Fleur Pellerin is looking to change how France treats entrepreneurial failure, and she’s attacking the problem at the source. In an article in LeFigaro, the Minister of the Digital Economy is quoted as saying “We must turn an entrepreneur’s first failure into a positive experience. Failure should not be a red light (for future ventures). We need to stop stigmatizing entrepreneurs who have failed; history has shown that ventures are more successful when an entrepreneur has had a previous failure.”
This very idea is embodied in the FailCon conference series, which has already come to Paris twice, each time bringing together 100+ attendees who share their own failures and listen to discussions about failure from some of France’s most prominent entreprneneurs, such as Avanquest’s Bruno Vainryb, Criteo’s JB Rudelle, and Partech International’s Philippe Collombel.
How exactly does Pellerin plan to change this?
In order to change this perception, Pellerin plans to propose a measure, which could take affect as early as this year, would change the way the Banque de France treats an entrepreneur’s previous venture experience when evaluating him for loans and other financing. As Yann De Gales points out, currently the Banque de France gives a note of 040 to entrepreneurs who have filed for bankruptcy in the past three years. In theory, this doesn’t disqualify them from getting financed by banks; however, in practice, banks will not finance an entrepreneur with this note.
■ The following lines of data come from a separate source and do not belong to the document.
First-principles data

RhAu2Zn3 in P4/mmm, #123, (110) face, 6.4 Å film
functional: r2SCAN
surface formation energy: 1.2 J/m2

Rb2TeAt6 in I4/m, (101) surface, 6.7 Å film
functional: r2SCAN
IP: 5.7 eV

LaPtInGa2 in P4/nmm, (100) surface, 6.6 Å film
functional: optB88-vdW
D(E) averaged from about 0.2 eV below to about 0.2 eV above EF: 0.563 states/eV per atom

Zr2TiRe8Al in P3m1, #156
functional: r2SCAN
calculated density: 14.52 g/cc
mean nearest-neighbour distance: 2.701 Å
lattice parameter a: 5.209 Å
cell parameter along the c axis: 8.503 Å
mean nearest-neighbour (NN) distance of titanium for a coordination number of 16: 3.085 Å
mean nearest-neighbour (NN) distance of zirconium for a coordination number of 16: 3.084 Å

CoNiAgSb4 in C2/m, #12
functional: MACE-MPA-0 (machine-learned potential)
volume: 21 A^3/atom

SrO6Cl2 in Fdd2, Br substituting for Cl, 1 in 8
functional: r2SCAN
remark: doubtful
substitution energy E_sub: 0.4 eV

Ca2CuAgTe2F2 in P-4m2
functional: r2SCAN
remark: doubtful
directional harmonic mean hole mass ⟨1/mh*⟩⁻¹: 0.529 m0

Ca2N2S in C2/c, #15, (010) face, 7.7 Å film
functional: TM
work function φ: 2.9 eV

Sr2Ni4GeSi in P-3m1, (10-10) surface, 7.0 Å film
functional: PBEsol
calculated electronic band gap: 0.0 eV

Ba2Cu2Cd2S5 in C2/m, #12, (100) face, 19.9 Å film
functional: PBEsol
surface formation energy: 0.5 J/m2

V3Ni in Pm-3n, #223, substitutional molybdenum on the vanadium site, 1 in 24
functional: vdW-DF2
remark: doubtful: it includes the strain energy of another functional's geometry
substitution energy E_sub: 0.3 eV

Ba4Bi7Sb in P2/m, #10
functional: r2SCAN
remark: doubtful: the cells may differ in a second way, such as a distortion that only some of them made, so their differences needn't come from the stated change
G_VRH: 7.77 GPa
E_VRH: 21.84 GPa
mixing energy relative to BaBi2 and BaSb2 in the Fd-3m structure: -1.893 meV atom⁻¹

HfSeTe in Cm, sheet, 1 layer
functional: HISS
calculated electronic band gap: 0.7 eV

Rh3Pt in P63/mmc, #194
functional: HISS
calculated electronic band gap: 0.0 eV

zincblende MgTe, substitutional germanium on the tellurium site, 1 in 16
functional: r2SCAN
lattice parameter a: 6.455 Å
average nearest-neighbor distance at the 4-coordinate dopant site: 2.731 Å
relative variation of the volume per atom: -0.474 %

Sc2Zr3Zn2 in R3m, (11-20) surface, 11.9 Å film
functional: HSE06
remark: doubtful: it includes the strain energy of another functional's geometry
surface formation energy: 1.6 J/m2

This may be due to the fact that the Banque de France gives the same notation to entrepreneurs who have filed bankruptcy, no matter the reason – either because the venture was out of cash, or because, for example, the entrepreneur acted in a fraudulent manner (whether directly convicted of fraud or not).
Measures like these, which are so ingrained in French banking practices, may account for part of the stigma around entrepreneurship and failure, and beginning to make changes to the banking system to distinguish entrepreneurs from other small business owners may be the first step towards redefining how France, and its culture, treats the entrepreneur.